2221. Find Triangular Sum of an Array

Description

You are given a 0-indexed integer array nums, where nums[i] is a digit between 0 and 9 (inclusive).

The triangular sum of nums is the value of the only element present in nums after the following process terminates:

Let nums comprise of n elements. If n == 1, end the process. Otherwise, create a new 0-indexed integer array newNums of length n - 1.
For each index i, where 0 <= i < n - 1, assign the value of newNums[i] as (nums[i] + nums[i+1]) % 10, where % denotes modulo operator.
Replace the array nums with newNums.
Repeat the entire process starting from step 1.

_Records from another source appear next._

{"compound": "LaAlO3", "space_group": "Imma, #74", "method": "G0W0@r2SCAN", "least direct gap by G0W0 from r2SCAN [eV]": 5.74, "excess of the least direct gap over the band gap by G0W0 from r2SCAN [eV]": 0.00, "measured": "LaAlO3 (R-3c): band gap = 5.6 eV (single crystal, optical measurement)"}
{"compound": "Si3AsP2Cl3", "space_group": "P31m, #157", "system": "start: r²SCAN", "method": "G0W0@r2SCAN", "least direct gap by G0W0 from r2SCAN [eV]": 4.24, "excess of the least direct gap over the band gap by G0W0 from r2SCAN [eV]": 0.58}
{"compound": "HoTiTaO6", "space_group": "Pna2_1, #33", "system": "start: r²SCAN", "method": "G0W0@r2SCAN", "remark": "4f levels left out", "least direct gap by G0W0 from r2SCAN [eV]": 5.23, "excess of the least direct gap over the band gap by G0W0 from r2SCAN [eV]": 0.00}
{"compound": "K4InBr5", "space_group": "I4/m, #87", "system": "start: r²SCAN", "method": "G0W0@r2SCAN", "least direct gap by G0W0 from r2SCAN [eV]": 5.07, "excess of the least direct gap over the band gap by G0W0 from r2SCAN [eV]": 0.00}
{"compound": "LiBe3GaS5", "space_group": "P1", "system": "start: r²SCAN", "method": "G0W0@r2SCAN", "least direct gap by G0W0 from r2SCAN [eV]": 5.42, "excess of the least direct gap over the band gap by G0W0 from r2SCAN [eV]": 0.50}
{"compound": "LaBiO2Te", "space_group": "Cmcm", "system": "start: r²SCAN", "method": "G0W0@r2SCAN", "least direct gap by G0W0 from r2SCAN [eV]": 2.27, "excess of the least direct gap over the band gap by G0W0 from r2SCAN [eV]": 0.31}
{"compound": "ZnI2", "space_group": "I-42d, #122", "system": "start: r²SCAN", "method": "G0W0@r2SCAN", "least direct gap by G0W0 from r2SCAN [eV]": 4.75, "excess of the least direct gap over the band gap by G0W0 from r2SCAN [eV]": 0.00, "measured": "ZnI2 (I41/acd): band gap = 4.75 eV"}
{"compound": "KB5C", "space_group": "P4mm, #99", "method": "G0W0@r2SCAN", "least direct gap by G0W0 from r2SCAN [eV]": 2.17, "excess of the least direct gap over the band gap by G0W0 from r2SCAN [eV]": 0.08}
{"compound": "CaGeO3", "space_group": "R-3c, #167", "system": "start: r²SCAN", "method": "G0W0@r2SCAN", "least direct gap by G0W0 from r2SCAN [eV]": 4.48, "excess of the least direct gap over the band gap by G0W0 from r2SCAN [eV]": 0.14}
{"compound": "AgTe", "space_group": "P2_1/c, #14", "system": "start: r²SCAN", "method": "G0W0@r2SCAN", "least direct gap by G0W0 from r2SCAN [eV]": 1.19, "excess of the least direct gap over the band gap by G0W0 from r2SCAN [eV]": 0.27, "measured": "AgTe (orthorhombic, Pnma): band gap = 0.73 eV"}
{"compound": "AlSbO4", "space_group": "I4_1md, #109", "system": "start: r²SCAN", "method": "G0W0@r2SCAN", "least direct gap by G0W0 from r2SCAN [eV]": 4.35, "excess of the least direct gap over the band gap by G0W0 from r2SCAN [eV]": 0.00}
{"compound": "ilmenite-type TiSnO3", "space_group": "R-3", "system": "start: r²SCAN", "method": "G0W0@r2SCAN", "least direct gap by G0W0 from r2SCAN [eV]": 2.93, "excess of the least direct gap over the band gap by G0W0 from r2SCAN [eV]": 0.49}
{"compound": "NaLaO2", "space_group": "I4_1/amd, #141", "method": "G0W0@r2SCAN", "least direct gap by G0W0 from r2SCAN [eV]": 5.19, "excess of the least direct gap over the band gap by G0W0 from r2SCAN [eV]": 0.00}
{"compound": "HgZn2S3", "space_group": "Cc", "method": "G0W0@r2SCAN", "least direct gap by G0W0 from r2SCAN [eV]": 2.30, "excess of the least direct gap over the band gap by G0W0 from r2SCAN [eV]": 0.00}
{"compound": "wurtzite ZnTe", "space_group": "P63mc", "method": "G0W0@r2SCAN", "least direct gap by G0W0 from r2SCAN [eV]": 2.55, "excess of the least direct gap over the band gap by G0W0 from r2SCAN [eV]": 0.00, "measured": "ZnTe (P63mc): band gap = 2.3 eV (nanostructure, micro-photoluminescence of single nanowires at room temperature)"}
{"compound": "BeB2S4", "space_group": "Pna2_1, #33", "method": "G0W0@r2SCAN", "least direct gap by G0W0 from r2SCAN [eV]": 3.76, "excess of the least direct gap over the band gap by G0W0 from r2SCAN [eV]": 0.00}
{"compound": "RaSrHf2O6", "space_group": "Cmcm", "method": "G0W0@r2SCAN", "least direct gap by G0W0 from r2SCAN [eV]": 5.95, "excess of the least direct gap over the band gap by G0W0 from r2SCAN [eV]": 0.00}
{"compound": "ScSbO4", "space_group": "Cmmm", "method": "G0W0@r2SCAN", "least direct gap by G0W0 from r2SCAN [eV]": 4.06, "excess of the least direct gap over the band gap by G0W0 from r2SCAN [eV]": 0.00}
{"compound": "KSnAs", "space_group": "P63mc", "system": "start: r²SCAN", "method": "G0W0@r2SCAN", "least direct gap by G0W0 from r2SCAN [eV]": 1.17, "excess of the least direct gap over the band gap by G0W0 from r2SCAN [eV]": 0.02}
{"compound": "NaYMgSb2", "space_group": "P3m1", "system": "start: r²SCAN", "method": "G0W0@r2SCAN", "least direct gap by G0W0 from r2SCAN [eV]": 2.11, "excess of the least direct gap over the band gap by G0W0 from r2SCAN [eV]": 0.81}
{"compound": "GaSbO4", "space_group": "Cmmm, #65", "system": "start: r²SCAN", "method": "G0W0@r2SCAN", "least direct gap by G0W0 from r2SCAN [eV]": 3.62, "excess of the least direct gap over the band gap by G0W0 from r2SCAN [eV]": 0.00}
{"compound": "Rb2WO4", "space_group": "Fd-3m, #227", "method": "G0W0@r2SCAN", "least direct gap by G0W0 from r2SCAN [eV]": 7.43, "excess of the least direct gap over the band gap by G0W0 from r2SCAN [eV]": 0.18}
{"compound": "AlSb", "space_group": "F-43m", "method": "G0W0@r2SCAN", "least direct gap by G0W0 from r2SCAN [eV]": 2.44, "excess of the least direct gap over the band gap by G0W0 from r2SCAN [eV]": 0.41, "measured": "smallest direct gap = 2.3 eV (zincblende, 0 K, at zone centre)"}
{"compound": "K3VO4", "space_group": "I-42m", "method": "G0W0@r2SCAN", "least direct gap by G0W0 from r2SCAN [eV]": 6.22, "excess of the least direct gap over the band gap by G0W0 from r2SCAN [eV]": 0.07}
{"compound": "CsBrF", "space_group": "I4/mmm, #139", "method": "G0W0@r2SCAN", "least direct gap by G0W0 from r2SCAN [eV]": 5.61, "excess of the least direct gap over the band gap by G0W0 from r2SCAN [eV]": 0.07}
{"compound": "PdGa2Se4", "space_group": "I4/m", "system": "start: r²SCAN", "method": "G0W0@r2SCAN", "least direct gap by G0W0 from r2SCAN [eV]": 2.47, "excess of the least direct gap over the band gap by G0W0 from r2SCAN [eV]": 0.06}
{"compound": "InGaAl2Sb4", "space_group": "R3m, #160", "system": "start: r²SCAN", "method": "G0W0@r2SCAN", "least direct gap by G0W0 from r2SCAN [eV]": 0.85, "excess of the least direct gap over the band gap by G0W0 from r2SCAN [eV]": 0.00}
{"compound": "LiGeSbTe3", "space_group": "P3m1", "system": "start: r²SCAN", "method": "G0W0@r2SCAN", "least direct gap by G0W0 from r2SCAN [eV]": 1.16, "excess of the least direct gap over the band gap by G0W0 from r2SCAN [eV]": 0.07}
{"compound": "CdIn2Se4", "space_group": "P-42m, #111", "method": "G0W0@r2SCAN", "least direct gap by G0W0 from r2SCAN [eV]": 2.10, "excess of the least direct gap over the band gap by G0W0 from r2SCAN [eV]": 0.00, "measured": "smallest direct gap = 1.65 eV (α, thermoreflectance)"}
{"compound": "double perovskite Sr2LuNbO6", "method": "G0W0@r2SCAN", "least direct gap by G0W0 from r2SCAN [eV]": 5.40, "excess of the least direct gap over the band gap by G0W0 from r2SCAN [eV]": 0.09}
{"compound": "KCdSb3O6", "space_group": "R3, #146", "method": "G0W0@r2SCAN", "least direct gap by G0W0 from r2SCAN [eV]": 3.03, "excess of the least direct gap over the band gap by G0W0 from r2SCAN [eV]": 0.00}
{"compound": "BaTiO2F2", "space_group": "Cc", "method": "G0W0@r2SCAN", "least direct gap by G0W0 from r2SCAN [eV]": 5.67, "excess of the least direct gap over the band gap by G0W0 from r2SCAN [eV]": 0.06}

B1 magnesium oxide was studied in r2SCAN, where its volume equals 9.2 Å³/atom. In the lab, it shows a volume of 9.34 Å³/atom (diffraction).

Within LDA, a (11-20) slab of rhombohedral Hf₄C₃N (R-3m) (d_slab = 6.6 Å) is found to have a calculated band gap of 0.00 eV.

rock salt zinc oxide was studied in r2SCAN, where its lattice constant a equals 4.268 Å, its density equals 6.955 g/cm³, its mean distance to the nearest neighbour equals 2.134 Å and its mean distance from Zn to its 6 nearest neighbours equals 2.134 Å. When it is measured, a = 4.28 Å (rock salt, high-pressure allotrope) and the density is 6.91 g/cm³ (rock salt).

A neutral S-on-Sn antisite (site 2 of 2) in trigonal Sn₂PtSSe₅ (P3m1) (36-atom cell, μ_i = μ_i(pure element)) was studied in rev-vdW-DF2, where its formation energy equals 1.84 eV.

A (0001) slab of Sc₂O₃ (scandium oxide) (ca. 7 Å thick, outermost oxygen exchanged for selenium) was studied in PBE, where its density of states within about 0.2 eV of the Fermi level equals 0.696 states/eV per atom.

Within PBEsol, a neutral Fe-on-Li antisite (next to 1 As, 4 Fe and 4 P) in Li2Fe2PAs (Cmm2) (under +1% of biaxial strain in the (110) plane, 24-atom cell) is found to have a density of states within about 0.4 eV of the Fermi level of 0.614 states/eV per atom, a spin polarisation near the Fermi level of -32.60 %, a net spin moment of the cell of 4.852 μB and a largest spin moment on one atom of 2.675 μB.

Si substituting for Ga (site 2 of 3) in Ga3Al3N5P (P3m1) (1 in 9) was studied in PBE, where its lattice constant a equals 3.260 Å, its lattice constant c equals 16.20 Å, its mean distance from the doped site to its 4 nearest neighbours equals 1.799 Å and its change in volume per atom equals -0.349 %.

Within r2SCAN, a neutral Ti vacancy (site 1 of 2) in Ti2SiGe (Pmmm) (under -1.2% of biaxial strain in the (100) plane (on the ordered crystal's own axes), 32-atom cell) is found to have a density of states within about 0.4 eV of the Fermi level of 0.605 states/eV per atom.

The (11-20) surface of Cd2PCl (P3m1) (4.3 Å film) was studied in PBEsol, where its surface energy equals 0.19 J/m2.

Within r2SCAN+rVV10, a Cl-for-S substitution (next to 3 Hf) in trigonal ordered Hf₀.₇₅Zr₀.₂₅SSe (P3m1) (1-in-12 replacement) is found to have a calculated widest gap near the Fermi level of 0.860 eV and a calculated gap between filled and empty levels of 0.000 eV.

Within BLYP, scheelite-type silver perrhenate (remark: doubtful: it includes the strain energy of another functional's geometry) is found to have a formation energy of -1.37 eV/atom. Experiment gives it a formation enthalpy of -176 kcal/mol (298 K).

Within PBE, a nanosheet of rhombohedral SbGaSe₂Te (R3m) (3-layer) (remark: doubtful: it includes the strain energy of another functional's geometry) is found to have a cleavage energy of -0.02 J/m2.

Within PBEsol, a neutral missing Sn atom in cubic barium stannate (Pm-3m) (40-atom host supercell) (remark: doubtful: the moment doesn't fit the electron count, so bands are partly filled on this k-mesh) is found to have a net spin moment of the cell of 3.333 μB and a largest spin moment on one atom of 0.316 μB.

Within PBE+D3(BJ), 2H-tin disulfide (P-3m1) is found to have an electron effective mass of 0.39 m_e.

Within PBE, a (11-20) slab of trigonal ordered Mg₀.₅Zn₀.₅S₀.₅Se₀.₅ (P3m1) (d_slab = 10.1 Å) is found to have a mean distance to the nearest neighbour of 2.397 Å, a distance between the film's outermost nuclei of 8.723 Å and a shortest distance between two atoms of 2.285 Å.

A neutral P-on-Al antisite (site 2 of 2) in orthorhombic ordered Ga₀.₂Al₀.₈P (Imm2) (30-atom cell, μ_i = μ_i(pure element)) was studied in LDA (remark: doubtful: it includes the strain energy of another functional's geometry), where its formation energy equals 2.96 eV.

Within PBE+D3(BJ), a neutral Te interstitial in MoSTe (P-3m1) (36-atom cell) (remark: doubtful: the result may have an error that comes from the set-up or the analysis) is found to have a largest shift of a host atom of 2.452 Å.

Within PBE, a nanosheet of Al₂Cl₅F (remark: doubtful) is found to have an electron affinity of 2.43 eV.

face-centered cubic ruthenium was studied in r2SCAN, where its lattice constant a equals 3.791 Å.

Within SevenNet-0+D3(BJ) (machine-learned potential), a neutral missing Ta atom in trigonal Ba₃SrTa₂O₉ (P-3m1) (30-atom cell, μ_i = μ_i(pure element)) is found to have a formation energy of 16.75 eV.

A neutral missing Sr atom in trigonal SrAlGeH (P3m1) (36-atom cell, μ_i = μ_i(pure element)) was studied in SevenNet-l3i5+D3(BJ) (machine-learned potential), where its formation energy equals 3.00 eV.

triclinic ordered KLi₄Ta₀.₅Nb₀.₅O₅ (P1) was studied in HSE06@PBE, where its calculated band gap equals 6.24 eV.

A neutral missing Ca atom in rhombohedral CaRuN₂ (R3m) (28-atom cell, μ_i = μ_i(pure element)) was studied in r2SCAN (remark: doubtful: it includes the strain energy of another functional's geometry), where its formation energy equals 2.65 eV.

A nanosheet of 2H-cadmium iodide (P-3m1) (2-layer) was studied in PBEsol+D3(BJ), where its cleavage energy equals 0.41 J/m2.

In2S2Se (Cc) was studied in revTPSS (remark: doubtful), where its density of states within about 0.4 eV of the Fermi level equals 0.013 states/eV per atom.

A (11-20) slab of trigonal ordered In₀.₅Sc₀.₅N (P3m1) (d_slab = 5.3 Å) was studied in PBEsol, where its mean distance to the nearest neighbour equals 2.049 Å, its distance between the film's outermost nuclei equals 3.584 Å and its shortest distance between two atoms equals 2.002 Å.

A (100) slab of monoclinic ordered Pt₂Ge₀.₅Si₀.₅ (C2/m) (d_slab = 13.3 Å) was studied in r2SCAN+SOC, where its density of states within about 0.2 eV of the Fermi level equals 0.259 states/eV per atom.

A neutral missing S atom in tetragonal ordered CsNaTe₀.₅S₀.₅ (P4mm) (24-atom host supercell) was studied in PBE, where its mean outward shift of the defect site's first shell of neighbours equals 0.066 Å and its largest shift of a host atom equals 0.191 Å.

A (100) slab of orthorhombic Hg₂MgSTe₂ (Imm2) (d_slab = 4.5 Å) was studied in PBE (remark: doubtful: it includes the strain energy of another functional's geometry), where its surface energy equals 0.17 J/m2.

Within HSE06, a nanosheet of trigonal GaScO₃ (P3m1) (1 ML) (remark: doubtful) is found to have an ionization potential of 6.76 eV.

Within HSE06@PBE, a sheet of 1T-HfSe2 (P-3m1) (1 layer) is found to have an ionization potential of 5.91 eV.

Within vdW-DF-C09, rock salt tantalum carbide is found to have a density of states within about 0.2 eV of the Fermi level of 0.310 states/eV per atom and a mean Fermi velocity of 9.669 10⁵ m/s.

Return the triangular sum of nums.

Example 1:

Input: nums = [1,2,3,4,5]
Output: 8
Explanation:
The above diagram depicts the process from which we obtain the triangular sum of the array.

Example 2:

Input: nums = [5]
Output: 5
Explanation:
Since there is only one element in nums, the triangular sum is the value of that element itself.

Constraints:

1 <= nums.length <= 1000
0 <= nums[i] <= 9

Solution

find-triangular-sum-of-an-array.py

class Solution:
    def triangularSum(self, nums: List[int]) -> int:
        n = len(nums)

        for _ in range(n - 1):
            curr = []

            for i in range(1, len(nums)):
                curr.append((nums[i - 1] + nums[i]) % 10)

            nums = curr

        return nums[0]